All Hallows Eve
Sunday, October 31st, 2004Well, another poor crop of trick-or-treaters graced our doorstep this Halloween. It seems that gone are the days of roving hordes of kids, surging from house to house in search of confectionary delight. Perhaps it’s a function of where I’ve lived for the last decade or so. We never had many kids in Madison either.
Still, I found myself falling into an impromptu system for distributing candy to those that did come. Little kids got to pick what they wanted from the bowl. This is mainly because I can trust little kids to be polite and only take a few peices. The one time many years ago that a teen decided to grab a meaty handful has prompted me to choose for older “kids” in recent years. And that’s where the system comes in. As usual, if there is anything left over after the pumpkins are extinguished, I can be expected to consume the lions share of what is left.

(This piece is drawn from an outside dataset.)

Within r2SCAN, TiPdGe (10-10) in P-62m (terminated by Pd over Ge) is found to have a work function of 4.41 eV. NiPd5 (001) in P4/mmm (terminated by Pd over Pd and Ni) was studied in r2SCAN, where its work function equals 5.08 eV. Within r²SCAN+rVV10, stannite-type Cu2HgSiTe4 (110) (terminated by Te over 2 Cu) is found to have a work function of 5.18 eV. Within r2SCAN, the (101) surface of Sr2RhO4 in I41/acd (ending in O over SrO and Rh) is found to have a work function of 4.18 eV. The (130) surface of Ta3SiN in Cmcm (ending in Si over Ta) was studied in r2SCAN, where its work function equals 3.99 eV. Within r2SCAN, UFe8Al4 (110) in I4/mmm (terminated by a half-occupied layer of Fe over 2 Al) is found to have a work function of 4.54 eV. Within r2SCAN, TiMoC2 (10-11) in R-3m (terminated by a half-occupied layer of C over Ti) is found to have a work function of 4.16 eV. Within r2SCAN, the (001) surface of TiRh4Zn2Al in P4/mmm (ending in 2 Rh over TiZn) is found to have a work function of 4.17 eV. The (001) surface of La3AgZn2 in P4/mmm (ending in La over Zn, La and Zn) was studied in r2SCAN, where its work function equals 2.88 eV. The (010) surface of TiNb5C5 in C2/m (ending in TiNb5C5 over TiNb5C5) was studied in r2SCAN, where its work function equals 3.73 eV. Within r2SCAN, Sr2Pd3CuSn4 (100) in P-4m2 (terminated by SrPdCuSn2 over SrPd2Sn2) is found to have a work function of 3.91 eV. Within r2SCAN, the (100) surface of FeCu2Al7 in P4/mnc (ending in Cu over 2 Al) is found to have a work function of 4.53 eV.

Not all candy is created equal.
So when someone older comes to the door, barely wearing anything resembling a costume (or just in plain clothes), they get the Milk Duds.
Don’t get me wrong, Milk Duds are not total dross. It’s just that once I’ve had two or three… that does me for the year. The truth is, I believe Milk Duds are a dentistador conspiracy, designed to push people into the local drill-monkey’s lair for some emergency filling replacements. After all, those boat payments still need to be made.
Well, maybe it’s just the weather this year. Or the terror alerts. I hope my boys will get to have the kind of fun I did on Halloween night, oh those many years ago.